I'm guessing your speech to intent matching is not an exact science. If it works to other similar applications in the industry you are probably internally testing against numerous proposals, defining a confidence for each, and picking the best. Why not expose that to the application? Instead of just returning what it considers the best match, why not return an array of matches, and mark each with a confidence rating? It may be that the top response makes no sense to the app, but a lower confidence response turns out to be correct. I've worked with other speech-to-text services that work this way. Seems like it would be a benefit here as well.
Thanks for the feedback. For the sake of simplicity, we indeed only expose the best match if we think the confidence is good enough. Confidence scores are actually hard to use because it is not a simple and absolute scale. Determining what is good or not good enough requires a lot of data. Your feature request was communicated to the development team. This is definitely something we will consider as a future improvement.

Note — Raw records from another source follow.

Simulation summary

Calculations on C2H6Zn (P21/c, No. 14) (at 3 GPa) with r2SCAN+D3(BJ) yield a volume per atom of 8 Å3/atom. Experimentally, C2H6Zn (P21/c) at ambient pressure has a volume of 10.61 Å³/atom (150 K, diffraction).
Calculations on Mg2Y3Ga (P-3m1) with r²SCAN yield a volume per atom of 26 Å3/atom.
Calculations on Pt2Fe (I41/amd, No. 141) (no spin) with HSE06 yield a volume per atom of 14 Å3/atom.
With r²SCAN, we obtain for PdCoGe2Si2 (R-3m, No. 166) a volume per atom of 15 Å3/atom.
With OFR2, we obtain for KAgPtF6 (P312) (-2% biaxial strain in the (0001) plane) a volume per atom of 17 Å3/atom.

It fills me with despair to realize this conversation happened 7 months ago and there has since been no follow up from Amazon regarding implementing this idea. Ross's response seems borderline comical. Yes, confidence levels are complicated. Those of us who have dealt with Natural Language Processing are already aware of that. It's still a good idea to send us as much data as you can. We are developers, we are not consumers. I understand the need to keep things simple for consumers. I do not understand the need to keep things simple for developers. Actually, I should re-phrase that. In those cases where you can simplify things for developers, without crippling the developers, then simplification is awesome. I'd rather program in Java than in C because I don't want to manually manage memory. Java is simpler than C because it takes care of a problem that I don't want to deal with. However, if I had to work on an embedded system that only had 8k of memory, I would use C. If I actually needed the extra power, I would reach for it. The JVMs automatic garbage collection works well enough for me 99% of the time. I can not say the same for Amazon's voice recognition. In the same way I would switch to C if I really needed it, I wish Amazon would take the same attitude regarding how much data it exposes to us. We (Alexa developers) do need the extra power, because the Amazon voice recognition system does not work well enough on its own.